I watched my husband’s two grown nephews and his older brother all head down the stairs of the family beach house late last night, laughing, smiling, saying happy words of thanks for a fun evening, just after other families left doing the same, and I couldn’t help but think of how far I have come. Really, may I brag here a little? This same beach house is the scene of uncomfortable family gatherings, that is with my family, years ago where Mom and Dad would preside over stiff dinners and measured discussions about serious matters of importance. But never raucous good fun like we had last night. Thank you dear beach house you have fulfilled my dreams.

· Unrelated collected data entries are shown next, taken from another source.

RuRhCoAl (P3m1), (11-20) surface, 6.8 Å film by r2SCAN+rVV10 → E_surf 2.60 J/m^2
HfZrBi (I4mm), (100) surface, 11.2 Å film by optB86b-vdW (remark: doubtful: it includes the strain energy of another functional's geometry) → E_surf 1.73 J/m^2
InBaP (No. 62), (100) surface, thickness t = 15.2 Å by PET-OMat-S (machine-learned potential) → E_surf 0.64 J/m^2
ZnNaKSe2 (No. 15), (001) surface, thickness t = 10.8 Å by r2SCAN+D3(BJ) → E_surf 0.38 J/m^2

Simulation summary

When Sn4PbSi3 in R3m, #160 (on the lattice of Sn4GeSi3) is calculated with r2SCAN, the density of states N(E) averaged over approximately E_F ± 0.2 eV is 0.148 states/eV per atom.

We ran HSE06 on anti-Ruddlesden-Popper Ca4Sb2O in I4/mmm and found that its mean atomic volume is 26 Å^3/atom. In the lab, it shows a volume of 25.53 Å³/atom (diffraction).

We ran PBEsol on niobium monotelluride in P-6m2, #187 and found that its density of states N(E) averaged over approximately E_F ± 0.4 eV is 0.681 states/eV per atom.

When Mg3Rh2Cu in Cmmm, #65 is calculated with r²SCAN+rVV10, the ΔH_f is -0.4 eV per atom.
Simulation summary

Q: What does PBE0-D3(BJ) give for the gas-phase reaction Ni(OAc)2 → Ni(OAc) + OAc (remark: a ground state's spin is unsure)?
A: The shortest Ni-O distance to the leaving group in the reactant geometry is 1.968 Å, the upper end of the range of Ni–O distances to the leaving ligand in the optimized reactant structure is 2.002 Å, the sum of Wiberg-Mayer bond orders to the leaving ligand is 0.60, the Bader fragment charge of the leaving ligand before dissociation is -0.64 e and the D$_{e}$ (frozen fragment geometries) is 420 kJ/mol.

First-principles data

hybrid DFT (HSE06) predicts that Sc2SbAsO8 (P-1) (remark: doubtful: it includes the strain energy of another functional's geometry) has an excess enthalpy over a mechanical mixture of P21/c ScSbO4 and P21/c ScAsO4 of 7.472 meV atom⁻¹.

Computed values

Compound & Space group & expt. & Theory & Result \\
\hline
magnesium selenide (MgSe) & Pmmn & MgSe (rocksalt, Fm-3m): formation enthalpy = -272.3 kJ/mol (298 K) & r2SCAN+rVV10 & formation energy per atom -1.4 eV atom⁻¹ \\
anti-K2NiF4-type K$_{4}$OBr$_{2}$ & - & - & r2SCAN+rVV10 & K–O nearest-neighbor distance 2.54 Å; K–Br nearest-neighbor distance 3.29 Å \\
Cd3PI2Br & Pm & - & r2SCAN+rVV10 & m$_{h}$* (∥ b) 0.23 m_e; m*$_{h}$,∥c 1.9 m_e; m*$_{h}$,a 4.2 m_e \\
C13H9N3O2 & P21 & - & r2SCAN+rVV10 & DOS effective mass m$_{d}$* of the conduction band 11 m_e; effective DOS N$_{c}$ (T = 300 K) 9.3e+20 cm⁻³; energy separation to the next conduction band 0.00 eV; hole eff. mass 2.1 m_e; hole density-of-states effective mass 2.0 m_e; VB effective density of states at 300 K 7.3e+19 cm⁻³ \\
NaMnPuBr$_{6}$ & P$\bar{3}$1c & - & r2SCAN+U+rVV10 & E(VB) − E(VB−1) in the spin channel of the valence-band maximum 0.06 eV; separation of the valence-band edges of the two spin channels 0.05 eV \\
Ba$_{2}$ScNbS$_{6}$ & R$\bar{3}$m & - & r2SCAN & ab-plane hole mass 0.62 m_e; m*$_{h}$,∥c 1.5 m_e \\
InGa$_{5}$Sn & P4/mmm & - & r2SCAN & mean In Bader volume 20.9 Å3; mean Ga Bader volume 20.1 Å3; mean Sn Bader volume 28.1 Å3 \\
Ba$_{2}$PdCuP$_{2}$ & P$\bar{6}$m2 & - & r2SCAN & K$_{0}$ 68 GPa \\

Computed values

ZnCdCuF6 (#163) by r2SCAN => calculated bandgap 1.14 eV
C18H16F4N2 (#2) by r²SCAN+rVV10 => ΔE_hull 304 meV per atom, cohesive energy Ec 4.95 eV/atom, theoretical density 1.48 g/cc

Formula; Symmetry; Theory; Remark; Energy of mixing ΔE_mix (reference states: MgGeO3 and MgSnO3, both in space group Cmcm) [meV atom⁻¹]
Mg2SnGeO6; C2/m, monoclinic; MACE-MPA-0+D3(BJ) (machine-learned potential); doubtful: the cell and its end members may not have kept one structure; 7.775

I can barely stand to remember this though because the difference between what this house used to offer and what it offers now is embarrassing. I was breaking six different family rules last night by having my husband’s family over for an-Ecuadorian themed evening to celebrate the return of our son from his year abroad, and to continue in the usual fashion that we do every year to celebrate being a family together, by eating, and drinking, and playing silly games, loving each other because we all know how, into the wee hours.
When my father left me in charge of the house when he died I promised myself it would be a house of fun and happiness, and cease to be a house that harbored the kind of ill feelings Mom and Dad were so unwittingly good at producing. There was a time when I had little clue how to have fun, or how to host a family gathering, or how to attract the family to gather around me and sit down for an evening to laugh and be silly and truly relax, until I met my husband’s family. Now this house echoes with the sounds of laughter and the walls flicker with shadows of smiles and joy. How lucky am I to have found a man whose family dovetailed so perfectly with my need to figure this out, and who are still here today, thirty years after I married him to keep it all going?
Sounds like you’re both pretty darn incredibly (insert expletive) lucky to have found one another, to have hung in there with one another, and indeed, to have become so delightfully intertwined, joy and struggles and all!